Education plays a major role in what our society thinks. While school is certainly not the sole source of information today, what we learn in school affects what we believe—politically or otherwise. Therefore, education should be a part of the solution to overall political depolarization. But it should not be the only solution, according to a K-12 education and depolarization panel (video here) hosted by the DC and Fairfax Alliances of Braver Angels, along with Bridge at Mason, the George Mason chapter of college depolarization organization BridgeUSA.
Moderated by Braver Angels DC Alliance co-chair James Coan, education experts Mike Petrilli, President of the Thomas B. Fordham Institute; Melanie Meren, School Board Member of the Fairfax County School Board; and Mike Webb, Senior Vice President of Media & Marketing for the News Literacy Project, shared thoughts about the role of education in civic depolarization. While each panelist engages education policy in a different way, panelists agreed K-12 formation is a critical—but not the only—part of what should make up a depolarization strategy.

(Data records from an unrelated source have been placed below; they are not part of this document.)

DFT results

| Compound | Case | Functional | Remark | Result |
|---|---|---|---|---|
| atomic Cl adsorbed on α-cristobalite SiO2(101) with 4.9 NH2 per nm² | coverage 0.61 per nm² | RPBE-D3//r²SCAN+rVV10 | not checked against measurements; the surface is metastable, as it has a lower form | electronic adsorption energy ΔE_ads, exothermic negative -0.93 eV; E(adsorbate/surface) − E(surface) − ½E(Cl2) 0.36 eV |
| O2 adsorption complex on hydroxylated wz-ZnO(10-10) (3.0 terminal OH/nm², 3.0 bridging OH/nm², 3.0 H2O/nm²) | coverage 0.75 per nm², intact | rev-vdW-DF2//r²SCAN+rVV10 | not checked against measurements | electronic adsorption energy ΔE_ads, exothermic negative -0.12 eV |
| Mo(C6H6)2 on a TiN(111) slab whose next N layer is fully exchanged for O | coverage 1.08 per nm², intact | rev-vdW-DF2 | not checked against measurements; an idealized termination | electronic adsorption energy ΔE_ads, exothermic negative -1.31 eV |
| SiHCl3 adsorbate on dimerized Si0.5Ge0.5(100), 2×1 reconstruction, every dimer atom carrying exactly one Cl | coverage 0.82 per nm², intact | ωB97M-V//r²SCAN+rVV10 | not checked against measurements; one random arrangement of the alloy | electronic adsorption energy ΔE_ads, exothermic negative -0.32 eV |
| O2 on C2H5-precovered Ru(0001) (2.9 C2H5/nm²) | 1.02 nm² cell | r²SCAN+rVV10//rev-vdW-DF2 | the same calculation in rev-vdW-DF2 missed its lab check on clean surfaces; an adsorbed state may be short-lived; it may split as it lands; the search may have missed a lower arrangement of the layer | adsorbate binding energy (negative = attractive) -2.19 eV |
| GeH4 adsorbed on NH2/NH3-terminated AlN(0001), 3 NH2 and 1 NH3 per 4 top Al atoms | coverage 1.00 per nm², intact | RPBE-D3//r²SCAN+rVV10 | not checked against measurements; the slab has an unscreened polarization field | electronic adsorption energy ΔE_ads, exothermic negative -0.23 eV |
| BF3 precursor or reactant on an unpassivated monoclinic HfO2(-111) surface | coverage 0.76 per nm², intact | r²SCAN+rVV10 | not checked against measurements | electronic adsorption energy ΔE_ads, exothermic negative -2.56 eV |
| MoCl5 on B/Mo(110) at an B precoverage of 23.2 atoms/nm² | 1.12 nm² cell | RPBE//rev-vdW-DF2 | the same calculation in rev-vdW-DF2 missed its lab check on clean surfaces | adsorbate binding energy (negative = attractive) -0.32 eV |
| HCp adsorbed on the copper (111) surface | - | RPBE//rev-vdW-DF2 | the same calculation in rev-vdW-DF2 missed its lab check | adsorbate binding energy (negative = attractive) 0.63 eV; ΔEf [CH4(g)/H2(g) reference] 7.13 eV |
| Si2H6 adsorbed on Si-terminated hexagonal MoSi2(10-11) | - | rev-vdW-DF2 | this method missed its lab check | adsorbate binding energy (negative = attractive) -0.39 eV; ΔEf [SiH4(g)/H2(g) reference] -0.28 eV |
| atomic Cl on bare m-ZrO2 (001) | coverage 0.93 per nm² | r²SCAN+rVV10 | not checked against measurements; the surface is metastable, as it has a lower form; a bond of the surface opens | electronic adsorption energy ΔE_ads, exothermic negative -2.29 eV; E(adsorbate/surface) − E(surface) − ½E(Cl2) -0.98 eV |
| RuCp2 adsorbed on Si(100)-(2×1), with one OH and one H on each dimer, and every OH on the same side of the row | coverage 0.85 per nm², intact | RPBE-D3//r²SCAN+rVV10 | not checked against measurements | electronic adsorption energy ΔE_ads, exothermic negative -0.79 eV |
| SiMe3(NMe2) adsorbed on bare α-MoO3(010) | coverage 0.77 per nm², intact | RPBE-D3//r²SCAN+rVV10 | not checked against measurements; the gap nearly closes, so it's sensitive to the cell and method; at best metastable, as a reacted form is lower in r2SCAN+rVV10 | electronic adsorption energy ΔE_ads, exothermic negative -0.70 eV |
| benzaldehyde adsorbed on bare RuO2(110) | coverage 0.85 per nm², intact | rev-vdW-DF2 | the same calculation in r2SCAN+rVV10 missed its lab check | electronic adsorption energy ΔE_ads, exothermic negative -1.77 eV |
| AlMe2Cl adsorbed on bare bixbyite In2O3(111) | coverage 0.56 per nm², intact | ωB97M-V//r²SCAN+rVV10 | not checked against measurements; counts from the monomer, though the vapour can be largely dimers | electronic adsorption energy ΔE_ads, exothermic negative -3.18 eV |
| H2S adsorbed on hydroxylated hexagonal La2O3(0001), with 10.0 OH per nm² | coverage 0.83 per nm², intact | rev-vdW-DF2//r²SCAN+rVV10 | not checked against measurements; one of several forms of this termination; the surface is metastable, as it has a lower form; at best metastable, as a reacted form is lower in r2SCAN+rVV10 | electronic adsorption energy ΔE_ads, exothermic negative -0.46 eV |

Petrilli, who promotes education policy on a national level, emphasized that the family should play a key role in ensuring children have the values of respect and proper civic engagement. Petrilli argues that schools, while important, should not be viewed as the primary source of socialization and political engagement. Parents must teach their children how to act—cordially—toward those of differing views. Petrilli points out that past generations’ views on sex and drugs have been largely shaped by society and media, not what is taught in schools, though he believes that schools should still promote healthy behaviors on a variety of topics relevant to depolarization, including healthy social media use and appropriate ways to have civil discourse.

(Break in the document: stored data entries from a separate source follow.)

[HSE06] chalcopyrite ZnSnN₂(110) slab, 10.0 Å thick layer: mean distance to the nearest neighbour = 2.005 Å, distance between the film's outermost nuclei = 8.573 Å, shortest distance between two atoms = 1.908 Å
[HISS] hexagonal Sc₃Ru₂IrAl₃ (space group P6̄2m), neutral Ru vacancy, 27-atom simulation cell: density of states within about 0.4 eV of the Fermi level = 0.473 states/eV per atom
[r²SCANh] BaMgF4 (space group Cmc21), Cu substituting for Mg, 1 in 4: computed widest gap near the Fermi level = 3.503 eV, computed gap between filled and empty levels = 3.503 eV, net spin moment of the cell = 1 μB, largest spin moment on one atom = 0.824 μB [experiment: undoped BaMgF4 (Cmc21): optical gap 9.5 eV (absorption onset from transmission and excitation spectra)]
[HSE06] orthorhombic Ag₄Cd₂SiGeS₄Se₄ (space group Amm2): mean distance from Ge to its 4 nearest neighbours = 2.299 Å
[r²SCAN+rVV10] α-K₃NiO₂, neutral K vacancy (4-fold site), 24-atom host supercell, chemical potentials taken from the elemental phases (remark: doubtful: it includes the strain energy of another functional's geometry): formation energy = 1.04 eV
[PBEsol] orthorhombic Ta₄NbGe (space group Amm2): formation energy = -0.13 eV per atom
[SOGGA11] triclinic Zr₂TaSe₆ (space group P1̄), Br-for-Se substitution (next to 2 Ta and 1 Zr), 1 in every 24 substituted (remark: doubtful: it includes the strain energy of another functional's geometry): substitution energy = 0.09 eV
[HSE06+D3(BJ)] orthorhombic ordered SnSe₁.₅Te₀.₅ (space group Pmn2₁), 2D sheet, 2 ML: computed band gap = 0.55 eV
[HSE06] trigonal Na₂Ta₂SeS₃(112̄0) slab (space group P3m1), 6.8 Å thick layer (remark: doubtful: it includes the strain energy of another functional's geometry): surface energy = 1.23 J/m²
[HSEsol] tetragonal Sc₂Au₃Ag (space group P4mm): computed band gap = 0.00 eV
[BEEF-vdW] rhombohedral BaIn₂O₄ (space group R3̄m): computed band gap = 1.12 eV [experiment: BaIn2O4 (monoclinic, P21/c): band gap 2.8 eV (powder, diffuse reflectance)]
[r2SCAN] trigonal BaMgZn₂Al₂ (space group P3̄m1), neutral Al vacancy, 24-atom simulation cell: mean outward shift of the defect site's first shell of neighbours = 0.068 Å, largest shift of a host atom = 0.116 Å
[HSE06] monoclinic Pb₂SnBr₆ (space group C2/m): computed band gap = 2.78 eV
[HSE06] orthorhombic CuGe₂P₃(100) slab (space group Imm2), 7.6 Å thick layer: computed smallest direct gap = 0.408 eV [experiment: bulk CuGe2P3 (E1, F-43m): optical gap 0.9 eV (powder, 300 K, diffuse reflection)]
[PET-OMat-S (machine-learned potential)] orthorhombic ordered Sc₀.₇₅In₀.₂₅N(100) slab (space group Pmmn), 8.0 Å thick layer: surface energy = 2.33 J/m²
[HSE06] orthorhombic Cd₄Hg₂S₅Te (space group C222), neutral F at an interstitial site, 24-atom host supercell, chemical potentials taken from the elemental phases (remark: doubtful: it includes the strain energy of another functional's geometry): formation energy = -1.08 eV
[PBEsol] MoPt₃Pd₃, thin (0001)-oriented layer, ca. 9 Å thick, in the ordered crystal's own setting, outermost Pd sites occupied by Ni: mean distance to the nearest neighbour = 2.609 Å, height between the outermost atoms = 6.681 Å, distance from a replaced site to the nearest atom of the rest of the film = 2.569 Å
[HSEsol] Ga5As2Sb3 (space group I-4m2), (100) surface, 6.3 Å film: computed band gap = 0.46 eV
[AM05] ZrTiSe₂Te₂, P-for-Te substitution (site 4 of 4) in a sheet, 1 in every 12 substituted (remark: doubtful: it includes the strain energy of another functional's geometry): substitution energy = 0.83 eV
[r2SCAN] hexagonal WC, Se-for-C substitution, 1 in every 18 substituted: density of states within about 0.4 eV of the Fermi level = 0.112 states/eV per atom
[PBEsol] tetragonal Pt₂CuIn(100) slab (space group I4/mmm), 8.1 Å thick layer: work function = 4.82 eV
[SevenNet-l3i5 (machine-learned potential)] tetragonal Sr₂TiO₃F₂ (space group P4/nmm): elastic constant C44 = 28.38 GPa, Poisson's ratio (Hill average) = 0.327, longitudinal speed of sound in a polycrystal = 5.553 km/s, transverse speed of sound in a polycrystal = 2.816 km/s, elastic Debye temperature = 385.3 K
[r2SCAN] monoclinic PbSnTe₂ (space group C2/m): computed band gap = 0.44 eV
[PBEsol] tetragonal ordered Mg₀.₄Zn₀.₆Se (space group I4̄m2): formation energy = -0.87 eV per atom
[PBEsol] zinc-blende HgSe, Sn-for-Se substitution, 25% Sn doping (remark: doubtful): net spin moment of the cell = 0.464 μB, largest spin moment on one atom = 0.082 μB
[PBEsol] orthorhombic Fe₈Co₇Ni (space group Fmmm): density of states within about 0.4 eV of the Fermi level = 0.932 states/eV per atom, spin polarisation near the Fermi level = -66.00 %, largest spin moment on one atom = 2.732 μB
[HISS] CoCl3 (space group P-31m), sheet, 2 layers: computed smallest direct gap = 4.065 eV
[PBEsol] tetragonal CaPdAlSi₂ (space group I4̄m2): formation energy = -0.67 eV per atom
[r2SCAN] tetragonal La₄AgZn₃ (space group P4/mmm), Y-for-La substitution (next to 4 Ag, 6 La and 4 Zn), 1 in every 16 substituted: density of states within about 0.4 eV of the Fermi level = 0.904 states/eV per atom
[PBEsol] PtTe, (101) film, about 14 Å thick, with Se for the outermost Te: electron affinity = 5.08 eV
[r²SCAN+D3(BJ)] trigonal Cd₃Hg₂ZnS₆ (space group P3m1), neutral Cd vacancy (site 2 of 3), 48-atom host supercell, chemical potentials taken from the elemental phases (remark: doubtful): formation energy = 4.06 eV
[r²SCAN+rVV10] cubic NiBiSe(001) slab (space group P2₁3), 6.1 Å thick layer: electron affinity = 4.47 eV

Meren, an elected member of the Fairfax County School Board, spoke on behalf of herself and made it clear that a school’s responsibility should be strictly related to providing curriculum, not political training, though schools can have some role regarding reducing polarization. Often, she sees parents approach public education as the means through which all good solutions must surely come—learning, socialization, and morals. Yet, one of the biggest platforms for political polarization—social media—stretches beyond school walls and classroom hours. Teachers are challenged by the fact that students can engage, sometimes unwisely, on social media and can then bring that malcontent into their classrooms.
Fairfax County Public Schools (FCPS) has responded to the online world that can exacerbate a variety of issues including polarization and adolescent mental health concerns. FCPS offers a digital citizenship curriculum that teaches students how to handle internet bullies and be responsible users of social media. FCPS also has an “away for the day” no cell phone use policy (through the entire school day for those K-8 and during instructional periods for those in high school) to encourage students to focus on instruction in the classroom instead of infinite online distractions. FCPS blocks many popular social media sites from its networks and laptops, and has expressed interest in joining a lawsuit against major social media companies regarding emotional harm that other nearby school districts have quite publicly joined.
Members of the public bring societal issues, like the appropriateness of books, into education in a way that detracts from actual learning, according to Meren. She sees political polarization “in real life” at school board meetings when acrimony toward the school board from the public can be inflammatory and divisive. Again, schools do offer approaches that can potentially lessen divisiveness, such as a regimented and clear public process for citizen input in regard to any policy that affects students, starting by contacting the school board office.
Finally, Webb shared his perspective of how news literacy can help students and the public better navigate political discourse.The ability to research and discern fact from fiction on the internet is a major part of political depolarization and a key component of his organization’s mission. Webb hopes that, through this learned lens, children and the public as a whole can better see that those of different views are not quite the monsters the “click-bait” internet makes them seem. In this political environment, many think “the other side of the aisle” is further from us than they really are.
The moderator Coan also provided the context that schools are an important part of political depolarization, though cannot be viewed in a vacuum. Ultimately, our schools are part of the rest of our society and if our politics are polarized, that will affect our schools. Schools do offer solutions that we must implement as part of a wider, societal action plan to depolarize politics.
Perhaps the biggest takeaway of what a normal person can do to stop political polarization as relates to schools is to remember that, as Petrilli poignantly points out with Meren’s nod, that our children are watching. People can talk about depolarization all day long, but if they treat others with different views in highly negative ways, children will surely notice.